Tuesday, July 20, 2010

Designing a Board Game Class

Last week, I taught a GAME DESIGN class. The goal of the class was to understand:

why do we play games?
what makes games fun?
how can we make our own fun games?

We used matte board for our boards. Mod Podge to make things shiny. Fimo clay to make handmade game pieces. And had a blast. The final day we got to play everyone's game and talk about what we learned about games, and what we liked about games.

Here is some photos of games kids created in my own week Game Class:



Hannah with her game "Guess that card?" She created an awesome game board with some collage techniques. Hannah made some spiral pieces and a unique game play idea, where the goal is to be able to guess the number on the card each time someone lands on that space. The person who can guess the most cards correctly by the time you get to finish, wins the game.

Aaron created "Camping Catastrophe", a game focused around the danger of camping. The first time I played I landed on six "forgot food, go back to start" spaces and hung my head in shame as everyone laughed at me. The game features some secret passage ways, bonus cards and a BEAR!

Aaron's bear gets activated and then can attack players and send them back to start. One of the best parts was when he decided to make it a three person game, where one player gets to be the bear and move around the board eating campers. It made for a really fun (and hard) game.

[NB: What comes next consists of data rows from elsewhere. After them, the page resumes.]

Calculated properties

Si-C cleavage by OH⁻(aq) in Si(OH)3-CH2SiH3 (cluster model for SiC or SiCO), no further explicit waters, etchant at 1 mol/L, associative path by ωB97M-V/SMD//B3LYP-D4 (remark: this method missed its lab check; the change with temperature is unreliable; with so few waters the separated reactants lie too high, so the etchant seems too reactive) => Gibbs free energy barrier at 80 °C (largest rise from the reactants or any preceding minimum) 83.8 kJ mol⁻¹, log10 of the reaction rate per bond in 1/s from the Eyring equation at 80 °C with 1 M etchant 0.5
cleavage of the Si–H bond in the Si(GeH3)(OH)2–H cluster model of SiGe by OH⁻ in aqueous solution, 3 added explicit waters, c(etchant) = 1 mol/L, along the associative path by ωB97M-V/SMD//B3LYP-D4 (remark: this method missed its lab check; the change with temperature is unreliable) => Gibbs free energy barrier at 80 °C (largest rise from the reactants or any preceding minimum) 48.2 kJ mol⁻¹, log10 of the reaction rate per bond in 1/s from the Eyring equation at 80 °C with 1 M etchant 5.7
Ge–Ge bond scission in Ge(SiH3)2(OH)-GeH3 (SiGe cluster model) by aqueous F⁻, direct reaction in 1 M etchant without forming an adduct, 3 extra explicit solvent waters by ωB97M-V/SMD//B3LYP-D4 (remark: this method missed its lab check; the change with temperature is unreliable; ωB97M-V's barriers for Ge and SiGe are far above those from measured etch rates) => Gibbs free energy barrier at 80 °C (largest rise from the reactants or any preceding minimum) 141.1 kJ mol⁻¹, log10 of the reaction rate per bond in 1/s from the Eyring equation at 80 °C with 1 M etchant -8.0
aqueous cleavage of the Si-O bond of Si(OH)-O at a bridgehead of the cage Si(OSiH2O)3SiH (a cluster model of SiO2) by F⁻, 3 added explicit waters, c(etchant) = 1 mol/L, along the associative path by ωB97M-V/SMD//B3LYP-D4 (remark: this method missed its lab check; the change with temperature is unreliable) => Gibbs free energy barrier at 80 °C (largest rise from the reactants or any preceding minimum) 68.2 kJ mol⁻¹, log10 of the reaction rate per bond in 1/s from the Eyring equation at 80 °C with 1 M etchant 2.8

Within transition-state theory on r2SCAN+rVV10 (no better than guessing on published processes), the initial uptake of MoF6 with no inhibitor on bare Mo(110) versus amorphous Al2O3 with 7.2 F per nm² (precursor at 10 Pa) (remark: this method missed its lab check on sticking probabilities; first steps on ideal surfaces, not a film's selectivity; one patch of a glass that a learned potential made; the limits are for a further step that takes 1 s or no time; the slab has a lower form; this approach missed its lab check on selectivity; uptake on Mo(110) may be too high; uptake on fluorinated Al2O3 is rough) is found to have a lower limit of log10 of the uptake rate on Mo(110) over that on fluorinated Al2O3 (400 °C) of 0.0, a lower limit of log10 of the uptake rate on Mo(110) over that on fluorinated Al2O3 (550 °C) of 0.0, a upper limit of log10 of the uptake rate on Mo(110) over that on fluorinated Al2O3 (400 °C) of 1.7 and a upper limit of log10 of the uptake rate on Mo(110) over that on fluorinated Al2O3 (550 °C) of 4.3.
First-principles data

When Ra3SrTe4 (space group Cmmm) is calculated with TASK, the hole mass (harmonic mean over directions) is 0.516 m_e.
When SrAuSF (space group P4/nmm) is calculated with PBEsol (remark: doubtful), the hole mass (harmonic mean over directions) is 0.516 m_e.
When SrIrO6I (space group P312) is calculated with r2SCAN, the hole mass (harmonic mean over directions) is 2.644 m_e.
We ran r2SCAN on Sc2GaAl2N5 (space group R3m) and found that its hole mass (harmonic mean over directions) is 0.724 m_e.
We ran PBEsol on In6P5As (space group P-4m2) and found that its hole mass (harmonic mean over directions) is 0.089 m_e, its shear modulus (Hill average) is 31.28 GPa, its Young's modulus (Hill average) is 80.86 GPa, its elastic constant C11 is 113.8 GPa and its elastic constant C12 is 29.85 GPa.
When PbCd4Se5 (space group Imm2) is calculated with LDA, the hole mass (harmonic mean over directions) is 2.224 m_e.
When KGaGeSeS3 (space group P1) is calculated with r2SCAN+D3(BJ)-ATM, the hole mass (harmonic mean over directions) is 1.126 m_e.
When La5LiS8 (space group I-4) is calculated with PBEsol, the hole mass (harmonic mean over directions) is 0.948 m_e.
When Sb2SSeTe (space group P21/m) is calculated with HSE06+D3(BJ) (remark: doubtful: the gap is so narrow that the bands may be inverted), the hole mass (harmonic mean over directions) is 0.116 m_e.
When Sr3Ca5N4F4 (space group Cm) is calculated with PBEsol (remark: doubtful), the hole mass (harmonic mean over directions) is 2.174 m_e.
When Ba2CdH6 (space group Fm-3m) is calculated with r2SCAN, the hole mass (harmonic mean over directions) is 0.392 m_e.
When LuAgSe2 (space group P2/m) is calculated with TASK, the hole mass (harmonic mean over directions) is 0.386 m_e.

1. CsSbF6 (space group R-3), (11-20) surface, 8.2 Å film: HSE06@PBE conduction band minimum below the vacuum level 3.84 eV
2. CdI2-type magnesium bromide, isolated sheet, 2 monolayers: PBEsol+D3(BJ) conduction band minimum below the vacuum level 2.18 eV
3. MgCdSTe (space group P3m1), (11-20) surface, 6.5 Å film: PBEsol conduction band minimum below the vacuum level 3.76 eV
4. zinc metasilicate (ZnSiO3) (space group No. 12), (1 0 0)-oriented surface, 11.8 Å slab: LDA conduction band minimum below the vacuum level 5.05 eV
5. MgZnO2 (space group P3m1), (11-20) surface, 8.2 Å film: PBE conduction band minimum below the vacuum level 3.18 eV
6. BiSbTe3 (space group No. 160), isolated sheet, 3 monolayers: optB86b-vdW (remark: doubtful) conduction band minimum below the vacuum level 4.51 eV
7. platinum disulfide (PtS2) (space group No. 164), isolated sheet, 2 monolayers: rSCAN conduction band minimum below the vacuum level 4.92 eV
8. AgInAsI (space group R3m), (11-20) surface, 8.6 Å film: PBE conduction band minimum below the vacuum level 3.91 eV
9. cotunnite-type barium hydride, (0 0 1)-oriented surface, 11.6 Å slab: r2SCAN conduction band minimum below the vacuum level 0.83 eV
10. γ-TaNO, (1 0 0)-oriented surface, 18.6 Å slab: PW91 conduction band minimum below the vacuum level 4.67 eV
11. lutetium fluoride (LuF3) (space group No. 164), (10-10)-oriented surface, 6.7 Å slab: PBEsol conduction band minimum below the vacuum level 2.14 eV
12. IGZO (InGaZnO4) (space group No. 160), (11-20)-oriented surface, 8.2 Å slab: LDA conduction band minimum below the vacuum level 4.91 eV
13. CdHgS2 (cadmium mercury sulfide) (space group No. 160), (11-20)-oriented surface, 4.1 Å slab: PBEsol conduction band minimum below the vacuum level 4.13 eV
14. HgZnTe2 (space group R3m), (11-20) surface, 6.7 Å film: PBE+D3 conduction band minimum below the vacuum level 3.91 eV
15. molybdenum sulfide selenide (MoSeS) (space group No. 164), isolated sheet, 4 monolayers: HSE06@PBE conduction band minimum below the vacuum level 4.33 eV
16. 4H-tin disulfide, isolated sheet, 1L: HSE06@PBE conduction band minimum below the vacuum level 4.94 eV [measured: SnS2 (P-3m1): electron affinity 4.16 eV (single crystal, 300 K, slight surface contamination, possible band bending, XPS and IPES)]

Rachel's 'dressopoly' game. You must collect the most dresses from around the world. Rachel made two games, and this one was a big success.

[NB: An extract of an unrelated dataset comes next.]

{"formula": "CF₂ adsorbed at the bare (1̄11) face of monoclinic HfO₂", "case": "associative (non-dissociative) adsorption at 0.76 nm⁻²", "xc": "r2SCAN+rVV10", "remark": "at best metastable, as a reacted form is lower in r2SCAN+rVV10", "shortest C_ads–Hf_surf bond distance [Å]": 2.23, "shortest C_ads–O_surf bond distance [Å]": 1.39, "largest C-F bond length change upon adsorption [Å]": 0.069}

## C2NbV in R-3m
DFT (PBEsol) results
atomic volume: 10 A^3/atom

Rachel hand made all of these dresses to be collected as you go around the board. Notice the 3-d trophy dress at the top, which you earn when you get the most dresses at the end of the game.

Traven's 'Untitled Game' features a set of really neat handmade tokens and items. The game is unique as you lands on different shapes that make you do different things. My favorite one is the space that you have to scream out loud when you land on it.
Isaiah's "Random Space" game featured a race to be the first player to collect specimens from earth and return them to your planet. Isaiah worked hard on his game board and the art is amazing. Great creatures, aliens and colors. Everyone wanted to play his game based simply on how the board looked.

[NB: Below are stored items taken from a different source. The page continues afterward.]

Computed values

When intermetallic Rb2Hg7 (P-3m1) is calculated with PBEsol + spin-orbit coupling, the ħω_p is 4.0 eV, the ⟨v_F²⟩^(1/2) is 0.73 ×10⁶ m/s, the logarithmic moment ω_ln of the Eliashberg function is 3.8 meV, the coupling-weighted RMS phonon energy is 4.9 meV, the product λ⟨ω²⟩ of electron-phonon coupling strength and mean-square phonon energy is 17 meV² and the median phonon energy weighted by α²F(ω)/ω is 3.7 meV.
We ran r²SCAN+rVV10 and HSE06 on the lanthanum aluminum vanadium selenide La3AlVSe7 (P63) and found that its maximum e_33 over all directions is 1.19 C/m², its max. longitudinal piezo coefficient d is 52.3 pC/N, its largest shear component of the piezoelectric strain tensor is 58.5 pC/N, its magnitude of the hydrostatic piezoelectric strain constant is 7.0 pC/N, its maximum g_33 over all directions is 247 mV m/N and its maximum k_t² is 13.9 %.
When the cobalt tin germanide Co3SnGe2 (P6/mmm) is calculated with DFT (r2SCAN), the energy below which phonons contribute half of the electrical resistivity at 77 K is 14 meV.
We ran HSE06 + spin-orbit coupling on conduction electrons in InGeS3 (P-31m) and found that its absolute Seebeck coefficient S(T = 300 K) at doping level N = 1e+18 cm⁻³ is -293 uV/K, its absolute Seebeck coefficient S(T = 300 K) at doping level N = 1e+19 cm⁻³ is -121 uV/K and its absolute Seebeck coefficient S(T = 300 K) at doping level N = 1e+20 cm⁻³ is -32 uV/K.
We ran DFT (r2SCAN) on calcium scandate (Cmcm) and found that its percent a-axis strain at 1% volumetric strain is 0.32, its per cent change in b-axis length for a unit-cell volume change of 1 per cent is 0.30 and its percent change in lattice parameter c per 1% change in volume is 0.38.
When the erbium nickel phosphide ErNiP (P63/mmc) is calculated with DFT (r2SCAN), the ħω_p is 3.7 eV, the ⟨v_F²⟩^(1/2) is 0.44 ×10⁶ m/s, the N_↑(E_F) + N_↓(E_F) is 0.44 per eV per atom, the electron-phonon coupling strength is 0.33, the transport EPC parameter is 0.35 and the phonon energy at which the cumulative transport electron-phonon coupling reaches half its total is 18 meV.
When Bi4In2S9 (P-3c1) is calculated with r²SCAN+rVV10, the bismuth phonon band centre is 75 cm⁻¹, the indium phonon band centre is 109 cm⁻¹ and the sulfur phonon band centre is 201 cm⁻¹.
We ran HSE06 + spin-orbit coupling on CuIn2AsS2 (I-4m2) and found that its number density of carriers of each sign without doping at 600 K is 4e+16 cm⁻³ and its number density of carriers of each sign without doping at 900 K is 6.5e+17 cm⁻³.
We ran r²SCAN+rVV10 on NaOH·H2O (Pbca) and found that its RMS atomic displacement (H, a axis, 298 K) is 0.179 Å, its rms displacement of H along the b axis at 298 K is 0.167 Å and its root mean square atomic displacement (H, ∥ c, 298 K) is 0.172 Å.
We ran DFT (r2SCAN) on Zr2Ni2GaBi (I-42d) and found that its c_V(298 K) is 0.244 J g⁻¹ K⁻¹.
We ran r²SCAN + spin-orbit coupling on conduction electrons in rubidium potassium indium fluoride Rb2KInF6 (P21/c) and found that its absolute Seebeck coefficient S(T = 900 K) at doping level N = 1e+18 cm⁻³ is -566 uV/K, its absolute Seebeck coefficient S(T = 900 K) at doping level N = 1e+19 cm⁻³ is -369 uV/K and its absolute Seebeck coefficient S(T = 900 K) at doping level N = 1e+20 cm⁻³ is -183 uV/K.
We ran DFT (r2SCAN) on intermetallic Mg2Cu (Fddd) and found that its temperature coefficient of resistivity at 300 K is 0.37 % per K, its volume resistivity at 77 K is 0.91 μΩ cm, its ρ_wire (8 nm, 300 K, best of three axes) is 18 μΩ cm, its current-weighted electron mean free path at 300 K is 23 nm, its Drude momentum relaxation time at 300 K is 23 fs and its electron thermal conductivity k_e at 300 K (WF law) is 110 W/m-K.
We ran r²SCAN+rVV10 on the thorium rhodium antimonide ThRhSb (F-43m) (at 300 K) and found that its phonon thermal conductivity (κ_ph) is 4.2 W/m-K, its lattice contribution to thermal conductivity in the isotopically pure limit is 4.2 W/m-K, its lattice thermal conductivity at a grain size of 100 nm is 3.2 W/m-K, its thermal diffusivity due to phonons is 2.6 mm²/s, its C_V is 1.62 MJ/(m³ K) and its heat-capacity-weighted anharmonic linewidth-to-frequency ratio in percent is 1.5.
When electrons in MgCdTeSe (I212121) is calculated with r²SCAN + spin-orbit coupling, the absolute Seebeck coefficient S(T = 300 K) at doping level N = 1e+18 cm⁻³ is -274 uV/K, the absolute Seebeck coefficient S(T = 300 K) at doping level N = 1e+19 cm⁻³ is -107 uV/K and the absolute Seebeck coefficient S(T = 300 K) at doping level N = 1e+20 cm⁻³ is -29 uV/K.
When conduction electrons in barium strontium titanium oxide Ba2SrTi3O9 (Cmm2) is calculated with HSE06 + spin-orbit coupling, the largest ratio of power factor to scattering time at 300 K is 8.6 ×10¹⁰ W/(m K² s), the largest ratio of power factor to scattering time at 600 K is 23 ×10¹⁰ W/(m K² s) and the largest ratio of power factor to scattering time at 900 K is 42 ×10¹⁰ W/(m K² s).
When trilithium hexafluoroaluminate (Pna21) is calculated with DFT (r2SCAN), the electronic part of the relative permittivity (ε_el) is 1.93, the lattice contribution to the permittivity ε_latt is 5.27, the RI is 1.39, the birefringence is 0.009, the normal-incidence reflectivity from ε_∞ is 0.027 and the α_el is 5.30 Å³ per formula unit. When it is measured, the refractive index is 1.3714.
We ran HSE06 + spin-orbit coupling on conduction electrons in rubidium tetracyanoplatinate(II) (Imma) and found that its absolute Seebeck coefficient S(T = 600 K) at doping level N = 1e+18 cm⁻³ is -593 uV/K, its absolute Seebeck coefficient S(T = 600 K) at doping level N = 1e+19 cm⁻³ is -396 uV/K, its absolute Seebeck coefficient S(T = 600 K) at doping level N = 1e+20 cm⁻³ is -213 uV/K and its absolute Seebeck coefficient S(T = 600 K) at doping level N = 1e+21 cm⁻³ is -55 uV/K.
When kutnohorite CaMn(CO3)2 (at 300 K) is calculated with r²SCAN+U, the cubic-to-harmonic force ratio in percent at classical thermal displacements is 13, the % of heat-carrying phonon scattering from 4ph processes is 19 and the 100 × κ_C/(κ_P + κ_C) is 9.
We ran HSE06 + spin-orbit coupling on holes in K3LiP2O7 (C2221) (remark: The holes are so heavy that they may hop rather than move in bands, which the calculation assumes) and found that its absolute Seebeck coefficient S(T = 300 K) at doping level N = 1e+18 cm⁻³ is 768 uV/K, its absolute Seebeck coefficient S(T = 300 K) at doping level N = 1e+19 cm⁻³ is 569 uV/K, its absolute Seebeck coefficient S(T = 300 K) at doping level N = 1e+20 cm⁻³ is 371 uV/K and its absolute Seebeck coefficient S(T = 300 K) at doping level N = 1e+21 cm⁻³ is 175 uV/K.
When SrInAsO (P63mc) is calculated with DFT (r2SCAN), the root mean square atomic displacement (O, ∥ c, 298 K) is 0.099 Å and the rms thermal displacement of O atoms normal to the c axis at 298 K is 0.107 Å.
When CoGeTe3 (R-3) (at 300 K) is calculated with r²SCAN+rVV10, the phonon thermal conductivity (κ_ph) is 11 W/m-K, the lattice contribution to thermal conductivity in the isotopically pure limit is 11 W/m-K, the lattice thermal conductivity at a grain size of 100 nm is 4.5 W/m-K, the thermal diffusivity due to phonons is 7.0 mm²/s, the C_V is 1.53 MJ/(m³ K) and the heat-capacity-weighted anharmonic linewidth-to-frequency ratio in percent is 1.4.
When CaZn2TeO6 (R3) is calculated with DFT (r2SCAN), the frequency of the strongest Raman-active phonon is 718 cm⁻¹, the area fraction of the most intense Raman line in per cent is 46, the scattering efficiency of the strongest Raman line is 170 ×10⁻⁹ per cm per sr, the Raman scattering efficiency dS/dΩ summed over all modes is 370 ×10⁻⁹ per cm per sr and the orientationally averaged clamped-ion permittivity is 3.81.
When Sc3AgGa5 (P-62m) is calculated with DFT (r2SCAN), the ħω_p is 3.1 eV, the ⟨v_F²⟩^(1/2) is 0.34 ×10⁶ m/s, the N_↑(E_F) + N_↓(E_F) is 0.57 per eV per atom, the electron-phonon coupling strength is 0.83, the transport EPC parameter is 0.74 and the phonon energy at which the cumulative transport electron-phonon coupling reaches half its total is 15 meV.
We ran DFT (r2SCAN) on InRuO4 (P2/c) (at 600 K) and found that its 50% thermal conductivity accumulation frequency at 100 nm grain size is 91 cm⁻¹ and its 90% thermal conductivity accumulation frequency at 100 nm grain size is 262 cm⁻¹.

Here is a close up of his board. Isaiah used some creative ideas to fit aliens into the board and make it look dynamic; like the guy shooting a space with his cyclops eye.
Isaac (not pictured) made a game called "An Inside Job" which is featured on the inside of a mouth. You start on the teeth and fight monsters as you make it to the throat. Then you fight a boss in order to get to the stomach (the green) and then fight the final stomach boss. If you get candy cards it hurts you, if you get carrot cards it is a bonus. Even after you beat the stomach boss, you then you need to find your opponent and go fight them to win the game. The best part of the game is leveling up your character. You get stronger the more guys you fight, and you can buy swords, shields and magic wands from the shop.
Jonas' "Hot Chocolate" game is a crazy and dangerous adventure as two players race to be the first to get the hot chocolate at the top of the mountain. It is fun racing around the board collecting the bridge and landing on each money space to afford the hot chocolate in the end.

Luca's untitled game, which involves trying to race to safety from lighting storms and downpours of rain. The last spot before the finish sends you all the way back to start, so you better roll exactsies.


Here is my game, 'Treasure Divers'. Cat vs pirate vs ice cream man in an underwater battle for treasure.


The board, complete with evil octopus, swarms of deadly piranhas and a blood seeking shark.

5 comments:

Took said...

WOW.

That's all I can say.

WOW.

Alicia Billings said...

You inspired these kids! Awesome!

Anonymous said...

Fantastic! Looks like lots of fun!

Anonymous said...

These kids did great! I teach a gamedesign class to kids too, we sue thegamecrafter.com to print them on real game boards the kids and parents thought it was impressive. But your classes games being hand made look awesome and unique. I might have ours do it that way sometime!

William Hessian said...

never heard of game crafters until now. Neat website. I have to say, teaching kids to design games, teaches them about fun, balance, probability, fair play, mathematics, principles of art and design and so much more! I suggest it to everyone!